Internal Network & Active Directory · intermediate · ~12 min

Password spraying, roasting, and credential reuse

Describe the core AD credential attacks and the conditions each needs (authorized labs only).

Overview

Core AD credential attacks: password spraying (one password × many accounts, under lockout), Kerberoasting (crack SPN service-ticket encryption offline), AS-REP roasting (no-preauth accounts leak crackable data unauthenticated), and credential reuse / pass-the-hash (drives lateral movement). All abuse weak/exposed secrets, not crypto.

Why it matters

These are the attacks that actually compromise domains in practice, and they're configuration/password problems — so understanding their conditions tells you both how to find them (authorized) and how to defend (managed passwords, LAPS, monitoring).

Core concepts

Spraying. 1 password × many users, lockout-aware; 4625 bursts. Kerberoasting. Offline crack of SPN account hashes. AS-REP roasting. Unauthenticated, needs pre-auth disabled. Reuse/PtH. Shared local-admin creds → lateral movement; LAPS defends. Common cure. Strong, unique, managed secrets + monitoring.

Lesson

These are the workhorse AD attacks — almost all abuse passwords, not exploits. Authorized labs only.

Password spraying

Try one common password against many accounts (the reverse of brute force), staying under lockout thresholds. Works because some user in a large org always uses Spring2026!. Spraying low-and-slow avoids lockouts; defenders detect it via 4625 bursts across accounts.

Kerberoasting

Request service tickets (TGS) for accounts with SPNs; the ticket is encrypted with the service account's password hash, so you crack it offline (no lockout, no noise on the target). Service accounts with weak passwords fall fast. Defense: long random (25+ char) managed service-account passwords; flag SPN accounts.

AS-REP roasting

Accounts with Kerberos pre-authentication disabled return crackable material without any authentication. Defense: don't disable pre-auth; strong passwords.

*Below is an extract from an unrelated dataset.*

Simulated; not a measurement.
{"formula": "C8H10F3N3O4", "space_group": "P1", "property": "band gap", "method": {"name": "HSE06, without phonons or spin–orbit coupling, but for the values that name the coupling", "program": "dft", "known_error": "In our tests on crystals of molecules or rare-gas atoms, HSE06's gap was 2 to 4.6 eV narrower than our G₀W₀'s and 3.8 narrower than one measured band gap, though 0.3 above one edge of absorption."}, "notes": ["Coordinates of k are in the reciprocal axes of the conventional cell."], "caution": "The crystal's structure or ground state is in some doubt; see the notes after the results.", "values": {"band_gap_eV": 5.7, "gap_type": "indirect, but nearly direct", "valence_top_at": "zone-boundary point k = (0, 0.5, −0.5)", "conduction_bottom_at": "zone-boundary point k = (0, 0, 0.5)", "least_direct_gap_eV": 5.71, "least_direct_gap_at": "zone-boundary point k = (0, 0, 0.5)", "band_gap_with_spin_orbit_eV": 5.7}, "structure": {"cell": {"a": 4.995, "b": 8.628, "c": 12.435, "alpha": 96.27, "beta": 102.27, "gamma": 101.14}, "sites": [["C", "1a", 0, 0, 0], ["C", "1a", 0.0533, 0.0788, 0.3474], ["C", "1a", 0.0097, 0.8122, 0.1085], ["C", "1a", 0.1041, 0.1471, 0.9558], ["C", "1a", 0.2358, 0.2936, 0.0464], ["C", "1a", 0.3667, 0.4331, 0.9951], ["C", "1a", 0.5241, 0.9465, 0.6792], ["C", "1a", 0.6001, 0.4511, 0.6744], ["C", "1a", 0.7432, 0.0493, 0.6281], ["C", "1a", 0.7609, 0.4728, 0.4901], ["C", "1a", 0.7688, 0.5158, 0.6099], ["C", "1a", 0.7565, 0.0289, 0.267], ["C", "1a", 0.7886, 0.6146, 0.4263], ["C", "1a", 0.741, 0.899, 0.9741], ["C", "1a", 0.8116, 0.5579, 0.3071], ["C", "1a", 0.9417, 0.6371, 0.7837], ["H", "1a", 0.0778, 0.7128, 0.8571], ["H", "1a", 0.1514, 0.7053, 0.6602], ["H", "1a", 0.1104, 0.433, 0.1691], ["H", "1a", 0.0839, 0.7415, 0.17], ["H", "1a", 0.2626, 0.1294, 0.9097], ["H", "1a", 0.3688, 0.9964, 0.125], ["H", "1a", 0.403, 0.2685, 0.1097], ["H", "1a", 0.3565, 0.6147, 0.3778], ["H", "1a", 0.4169, 0.3541, 0.6533], ["H", "1a", 0.5278, 0.7328, 0.5012], ["H", "1a", 0.5663, 0.3849, 0.4502], ["H", "1a", 0.5762, 0.7878, 0.3793], ["H", "1a", 0.5554, 0.9016, 0.9123], ["H", "1a", 0.5829, 0.6925, 0.0393], ["H", "1a", 0.6479, 0.4949, 0.8534], ["H", "1a", 0.9335, 0.4151, 0.482], ["H", "1a", 0.8689, 0.3745, 0.0479], ["H", "1a", 0.979, 0.7046, 0.4681], ["H", "1a", 0.9283, 0.2468, 0.1379], ["H", "1a", 0.9268, 0.1706, 0.8964], ["O", "1a", 0.045, 0.5238, 0.302], ["O", "1a", 0.2662, 0.5547, 0.9947], ["O", "1a", 0.4232, 0.8069, 0.6249], ["O", "1a", 0.4673, 1.0106, 0.7621], ["O", "1a", 0.5727, 0.412, 0.9552], ["O", "1a", 0.5915, 0.9154, 0.2869], ["O", "1a", 0.6079, 0.5481, 0.228], ["O", "1a", 0.7086, 0.1081, 0.189], ["N", "1a", 0.0253, 0.3399, 0.1032], ["N", "1a", 0.1628, 0.942, 0.0836], ["N", "1a", 0.5479, 0.6916, 0.4225], ["N", "1a", 0.7127, 0.5281, 0.7819], ["N", "1a", 0.7532, 0.7847, 0.0424], ["N", "1a", 0.9803, 0.6325, 0.6809], ["F", "1a", 0.1368, 0.9504, 0.3821], ["F", "1a", 0.2477, 0.1556, 0.3002], ["F", "1a", 0.6074, 0.1135, 0.5443], ["F", "1a", 0.92, 0.1703, 0.7011], ["F", "1a", 0.901, 0.9609, 0.5846], ["F", "1a", 1.0531, 0.1788, 0.4386]], "relaxed_in": "r²SCAN+rVV10", "starting_structure": "a measured one from the Crystallography Open Database"}, "ground_state": {"method": "r²SCAN+rVV10", "program": "dft", "energy_above_hull_meV_per_atom": 197, "band_gap_eV": 4.42, "magnetic_order": "none"}, "notes_on_the_results": {"notes": ["Spin–orbit coupling doesn't change the gap in r²SCAN on this structure, and so is taken not to change HSE06's.", "The remaining notes are on the crystal's structure and ground state.", "The crystal's relaxation moved far from the starting structure.", "Its volume ends 6% smaller than in the measured structure from which it began. The calculation leaves out thermal and zero-point expansion."]}, "run_times": {"this_property": ["HSE06 single point with band energies (56 atoms, 12 k-points, bands at 5 k-points): 47 s on 16 vCPUs (AMD EPYC).", "r²SCAN single point, 2 runs (56 atoms): 12 s (24 k-points) and 34 s (96 k-points) on 16 vCPUs (AMD EPYC).", "r²SCAN single point with band energies, 2 runs (56 atoms, 24 k-points): 24 s (bands at 37 k-points) and 50 s (bands at 88 k-points) on 16 vCPUs (AMD EPYC).", "r²SCAN+SOC single point with band energies (56 atoms, 24 k-points, with a search for the band edges over many further k-points): 2.4 min on 16 vCPUs (AMD EPYC).", "Together these used 83 vCPU-minutes.", "Of these, the runs added for a study of the band edges with spin–orbit coupling (methods run: r²SCAN, r²SCAN+SOC) used 71 vCPU-minutes.", "A calculation may also rest on runs that weren't added for it."]}}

Credential reuse / pass-the-hash

A local admin password reused across machines (or a recovered NTLM hash) lets you authenticate to many hosts — the engine of lateral movement. Defense: LAPS (unique local admin passwords), tiered admin, Protected Users.

The thread

Each attack converts "a weak or exposed secret somewhere in the domain" into access. Strong, unique, managed passwords + monitoring blunt the whole class.

Summary

Spraying, Kerberoasting, AS-REP roasting, and credential reuse are the bread-and-butter AD attacks — each turning a weak or exposed password into access. Managed unique passwords (LAPS, long SA passwords), pre-auth, and monitoring defend the whole class.